The tutoring is incredibly important. But lessons at the Boys & Girls Clubs extend beyond science, math and reading. This is an experiential classroom that promotes members developing interpersonal skills and building relationships with adult volunteers – Club Professionals as they’re called.
It takes one positive adult to change the trajectory of a child’s life.
James Dismond, Boys & Girls Clubs of the Lowcountry in Jasper County
Jimmie Lawrence is one of those Club Professionals. He mentors students during Power Hour.
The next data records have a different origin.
Calculated properties

With HSE06 on r²SCAN+rVV10 geometries, we obtain for lutetium-doped Hf0.5Zr0.5O2, monoclinic P21/c polymorph, 6.25% cation-site substitution, 1.56% of O sites vacant as compensation (clamped to the polar phase's (001) plane at +2% biaxial strain, in its own lowest orientation, one quasi-random Hf15Zr15Lu2O63 cell) (remark: not checked against measurements) a calculated E_gap (counting any defect levels) of 4.94 eV.
With DD-PBE0 on r²SCAN+rVV10 geometries, we obtain for the Ruddlesden-Popper phase Ba2TiO4 ((001) film at +2% biaxial strain, space group Cmcm) (remark: not checked against measurements) a calculated E_gap of 4.20 eV.
Calculations on Hf0.5Zr0.5O2 (polar orthorhombic Pca2₁) doped with Ca on 3.12% of the cation sublattice and charge-balanced by vacancies on 1.56% of O sites (clamped to the polar phase's (001) plane at +3% biaxial strain, in its own lowest orientation, one quasi-random Zr16Hf15CaO63 cell) with r2SCAN meta-GGA (remark: not checked against measurements) yield a calculated E_gap (counting any defect levels) of 4.11 eV.
Calculations on V/N co-doped o-HfO2 (nonpolar Pbcn, V on 3.12% of cation sites, N on 1.56% of anion sites) (stress-free, one quasi-random Hf31VO63N cell) with r²SCAN+rVV10 (remark: not checked against measurements) yield a calculated E_gap (counting any defect levels) of 2.68 eV.
Calculations on monolayer SnS2 on a polar monolayer of α-In2Se3-type Ga2Se3 (1×1 on 1×1 cells, the polar layer strained to fit, the polar layer's dipole away from SnS2, which lies on its sixfold side) with rev-vdW-DF2 with spin-orbit coupling (remark: not checked against measurements) yield a calculated E_gap of 0.52 eV.
With r²SCAN+rVV10, we obtain for the 180° domain wall on (10-10) in wurtzite SiC (the zigzag inversion boundary IDB*) (remark: not checked against measurements; small changes of the gap are unreliable) a calculated E_gap (of a single domain, on the supercell's k-mesh) of 2.68 eV, a calculated E_gap (with the walls, on the supercell's k-mesh) of 2.71 eV, a VBM shift relative to a single domain of 0.01 eV and a ΔE_CBM (vs. single domain) of 0.05 eV.
With HSE06 on r²SCAN+rVV10 geometries, we obtain for t-phase Hf0.5Zr0.5O2 (space group P42/nmc) with 6.25 cation% Gd and 6.25 cation% Ta (stress-free, one quasi-random Hf14Zr14Gd2Ta2O64 cell) (remark: not checked against measurements; 4f levels left out) a calculated E_gap (counting any defect levels) of 5.50 eV.
With r²SCAN+rVV10, we obtain for antipolar orthorhombic (Pbca) HfO2 with La on 12.5% of the cation sites, Ge on 6.25% of the cation sites and compensating vacancies on 3.12% of the O sites (stress-free, one quasi-random Hf26La4Ge2O62 cell) (remark: not checked against measurements) a calculated E_gap (counting any defect levels) of 4.24 eV.
Calculations on AlN in the NaCl (B1) structure containing 4.17% magnesium and 4.17% titanium on the metal sites (stress-free, one quasi-random Al44Mg2Ti2N48 cell) with DFT (PBEsol) (remark: the same calculation in HSE06 missed its lab check) yield a calculated E_gap (counting any defect levels) of 1.64 eV.
With r2SCAN meta-GGA, we obtain for antipolar o-HfO2 (Pbca) with 3.12% Ba cation substitution compensated by 1.56% vacancies on the O sublattice (stress-free, one quasi-random Hf31BaO63 cell) (remark: not checked against measurements) a calculated E_gap (counting any defect levels) of 4.71 eV.
With HSE06 on r²SCAN+rVV10 geometries, we obtain for wz-GaN:Ca,Hf with 25% Ca and 25% Hf as percentages of all cation sites (stress-free, one quasi-random Ga24Ca12Hf12N48 cell) (remark: this method missed its lab check) a calculated E_gap (counting any defect levels) of 2.46 eV.
Calculations on monoclinic Hf0.75Zr0.25O2 (P21/c) with uncompensated O vacancies on 3.12% of O sites (stress-free, one quasi-random Hf24Zr8O62 cell) with HSE06 hybrid DFT (remark: not checked against measurements) yield a calculated E_gap (counting any defect levels) of 1.82 eV.
With HSE06 on r²SCAN+rVV10 geometries, we obtain for HfO2 (polar orthorhombic Pca2₁) doped with Al on 6.25% of the cation sublattice and charge-balanced by vacancies on 1.56% of O sites (clamped to the polar phase's (001) plane at -3% biaxial strain, in its own lowest orientation, one quasi-random Hf30Al2O63 cell) (remark: not checked against measurements) a calculated E_gap (counting any defect levels) of 5.36 eV.
Calculations on tetragonal (P42/nmc) ZrO2 with La on 6.25% of the cation sites and Ta on 6.25% of the cation sites (clamped to the polar phase's (001) plane at +2% biaxial strain, in its own lowest orientation, one quasi-random Zr28La2Ta2O64 cell) with HSE06 on r²SCAN+rVV10 geometries (remark: not checked against measurements; the tetragonal cell is distorted, and is tetragonal only on average) yield a calculated E_gap (counting any defect levels) of 5.53 eV.
Calculations on layered hexagonal (held flat) GaN with Mg on 16.7% of the cation sites and Zr on 16.7% of the cation sites (stress-free, one quasi-random Ga32Mg8Zr8N48 cell) with r²SCAN+rVV10 (remark: the same calculation in HSE06 missed its lab check) yield a calculated E_gap (counting any defect levels) of 1.68 eV.
With HSE06 on r²SCAN+rVV10 geometries, we obtain for wz-AlN:Ca,Hf with 8.33% Ca and 8.33% Hf as percentages of all cation sites (stress-free, one quasi-random Al40Ca4Hf4N48 cell) (remark: this method missed its lab check) a calculated E_gap (counting any defect levels) of 3.71 eV.
Calculations on the (010) 180° DW in polar Pca21-phase ZrO2 (with the tetragonal pattern reversed and the polar layers in register, which is locally Pbca, strained across the polar axis by +1.5% along a and 0% along b) with HSE06 on r²SCAN+rVV10 geometries (remark: not checked against measurements) yield a calculated E_gap (of a single domain, on the supercell's k-mesh) of 5.50 eV, a calculated E_gap (with the walls, on the supercell's k-mesh) of 5.44 eV, a VBM shift relative to a single domain of -0.01 eV and a ΔE_CBM (vs. single domain) of -0.06 eV.
Calculations on wurtzite Ga0.75Sc0.25N containing 25 at.% aluminum relative to total cations (stress-free, one quasi-random Ga24Sc12Al12N48 cell, lowest unconstrained path found for polarization reversal in 48 formula units) with HSE06 on r²SCAN+rVV10 geometries yield a calculated E_gap (at the transition state) of 3.77 eV.
Calculations on Ti-alloyed polar Pca2₁ HfO2 with Ti on 9.38% of cation sites (stress-free, one quasi-random Hf29Ti3O64 cell, lowest unconstrained path found for polarization reversal in 32 formula units) with HSE06 on r²SCAN+rVV10 geometries (remark: the saddle is unconfirmed) yield a calculated E_gap (at the transition state) of 5.15 eV.
With HSE06 on r²SCAN+rVV10 geometries, we obtain for a 5-layer stack of WSe2 in AbA CaC AbA CaC AcA stacking (sites lettered from the bottom, anions in capitals) (remark: not checked against measurements) a calculated E_gap of 1.64 eV.
With DFT-LDA, we obtain for TiO2 in the rutile structure with Al on 2 of the Ti sites and 1 O site left vacant in 16 formula units (lowest arrangement found, (100) film at 0% biaxial strain, space group Fmm2) (remark: not checked against measurements; functionals give different space groups) a calculated E_gap of 1.93 eV.
With DFT (PBEsol), we obtain for gadolinium-doped HfO2, monoclinic P21/c polymorph, 6.25% cation-site substitution, 1.56% of O sites vacant as compensation (clamped to the polar phase's (001) plane at 0% biaxial strain, in its own lowest orientation, one quasi-random Hf30Gd2O63 cell) (remark: not checked against measurements; 4f levels left out) a calculated E_gap (counting any defect levels) of 3.88 eV.
Calculations on HfO2 (polar orthorhombic Pca2₁) doped with Mn on 3.12% of the cation sublattice and charge-balanced by vacancies on 1.56% of O sites (stress-free, one quasi-random Hf31MnO63 cell, uniform polarization reversal with the polar and spacer layers swapping roles) with HSE06 on r²SCAN+rVV10 geometries (remark: another path to the same state is lower) yield a calculated E_gap (at the transition state) of 3.48 eV.
Calculations on polar orthorhombic (Pca21) ZrO2 with Ge on 3.12% of the cation sites (stress-free, one quasi-random Zr31GeO64 cell) with HSE06 on r²SCAN+rVV10 geometries (remark: not checked against measurements) yield a calculated E_gap (counting any defect levels) of 5.46 eV.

Calculated properties

Task: estimate the r2SCAN+rVV10 result for C10H6CuN4NiS4 (P42/mmc).
Answer: mean Bader effective charge QB of Cu 1.07 e, mean Bader effective charge QB of Ni 0.54 e, mean Bader effective charge QB of N -1.31 e, mean Bader effective charge QB of H 0.15 e and mean Bader effective charge QB of S -0.09 e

V (Im-3m) / vdW-DF-C09 / mean atomic volume: 13.1 Å³/atom; vs measured: volume 13.82 Å³/atom (diffraction)
EuS (001) (Fm-3m), d_slab = 8.6 Å / SevenNet-0 (machine-learned potential) / surface energy per unit area: 0.43 J/m^2
Mn2RuGe (Ama2), (100) surface, 6.1 Å film / DFT-PBE / calculated VBM–CBM gap: 0.00 eV
ferroelectric LiO3Ta (11-20), d_slab = 10.3 Å / DFT-PBE / ionisation energy: 6.76 eV
2H-Te2W (P63/mmc) / rSCAN (remark: doubtful: it includes the strain energy of another functional's geometry) / E_form: -0.09 eV/atom; vs measured: Te2W (Pmn21): formation enthalpy -38 kJ/mol, or -0.131 eV/atom (single crystal, 298.15 K, fluorine combustion calorimetry)
AlC5Si2Ta3 (Cm) / DFT-PBEsol / mean atomic volume: 10.6 Å³/atom
B1 NY (001), d_slab = 7.4 Å / DFT-PBE / mean nearest-neighbour distance: 2.373 angstrom / film thickness (nucleus to nucleus): 4.773 angstrom / minimum distance between any two atoms: 2.360 angstrom
Ni3Pd2 (001) (Immm), d_slab = 20.3 Å / MACE-MPA-0 (machine-learned potential) / surface energy per unit area: 1.61 J/m^2
1T-S2Ta, two-dimensional crystal, 2L / PBE+D3(BJ) / cleavage energy: 0.61 J/m^2
HgZn2Te3 (P3m1), (11-20) surface, 8.8 Å film / DFT-PBEsol / mean nearest-neighbour distance: 2.624 angstrom / film thickness (nucleus to nucleus): 7.537 angstrom / minimum distance between any two atoms: 2.579 angstrom
Ni2Pd (101) (I4/mmm), d_slab = 10.3 Å / MACE-MPA-0 (machine-learned potential) / surface energy per unit area: 2.03 J/m^2
CGeSi3 (010) (Cm), d_slab = 5.3 Å / DFT-PBEsol / surface energy per unit area: 1.37 J/m^2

You’re also likely to see Lawrence setting up and tearing down tables for fundraisers like the Boys & Girls Clubs’ Hunt, Fish and Shoot event or attending a Jasper County Club Board meeting through his leadership role with the nonprofit.
“It brings me joy,” said Lawrence, a branch manager for Regions in Ridgeland, S.C. “This cause is really close to my heart.”
Lawrence’s energy is contagious.
“Jimmie high-fives every member,” said Dismond. “He kneels down when he talks with students to make the playing field equal for them. By doing this, Jimmie is conveying, ‘I hear what you’re saying, and you are important.’”
It’s a message that resonates with – and helps instill a greater sense of self-confidence in – the students. Just ask them.
“Because of Mr. Jimmie and the people at Boys and Girls Club, I know what it feels like to be safe and be loved,” said London, age 9.
“Mr. Jimmie and the board come into the Club and help us with building out of paper and all kinds of fun stuff,” added Jake, age 7.
Lawrence has been involved with the Boys & Girls Clubs since 2014. And while he’s actively volunteered the entire time, he’s played an especially important role in convincing others to join him lately as the organization works to significantly expand outreach.
“The need for our services has exploded,” said Lawrence, pointing out the local Clubs are at full capacity and have a waiting list of children. “Our rural areas face challenges of poverty and food deserts. There are single-parent homes with parents who may work two jobs to make ends meet and grandparents helping to raise their grandchildren.”
To address those needs and the wait list, Lawrence speaks with business leaders about how the Boys & Girls Clubs of Jasper County are more than an after-school resource. They’re crucial for the strength and vitality of the community.
“I want to share insights on how impactful the Clubs are in the community,” said Lawrence. “It’s about bringing something that’s on paper to life.”
Dismond agrees. “I’ve had members tell me the Club has taught them how to dream. They imagine what’s possible for their future. Jimmie is helping us share that message.”
Lawrence makes sure potential partners know the Clubs are about more than tutoring. There’s further education, such as the Clubs’ Passport to Manhood program addressing character and leadership for boys ages 5 to 13. The Clubs offer the SMART Girls program to foster health, fitness and self-esteem among its girl members.
The Clubs also ensure members have other important needs met by serving a hot, healthy dinner, nutritious snacks and creating a sense of connection – from a personal and technology perspective.
“Some of our members don’t have a computer or internet access at home,” said Lawrence. “We can tap into the network at school to help members complete their homework before they leave so they don’t have to visit a store on the way home to access Wi-Fi or leave the assignments incomplete because of lack of access.”
While the Boys & Girls Clubs of the Lowcountry serves 2,800 children in 10 locations, the Hardeeville Elementary site is a pilot project that just launched in August of 2019 thanks to funding from a 21st Century Community Learning Center grant. Dismond is grateful for Lawrence’s commitment to sharing the work of the Hardeeville Club with others in Jasper County in helping obtain the funding.
“It takes one positive adult to change the trajectory of a child’s life,” said Dismond. “Jimmie’s efforts have influenced a lot of programs. He’s helped us structure our ‘Money Matters’ program, collected backpacks and connected us to grant funders through the presentations he gives.”
Lawrence acknowledges he gets something out of this, too. The positive response from students when he visits Hardeeville ranks at the top of the list.
“When someone is that happy to see you enter a room, it makes me feel like a rock star,” said Lawrence.
It’s encouraged his own growth, too.
“I learn something new every time I come to the Club,” he said.
They call it Power Hour. But, really, the impact lasts far longer. Lawrence believes students will look back and see their time in the Clubs as a chance to reach higher and build a brighter future.
“I’m grateful Regions gives me a platform to do this. You never realize the impact you’re making by just being around.”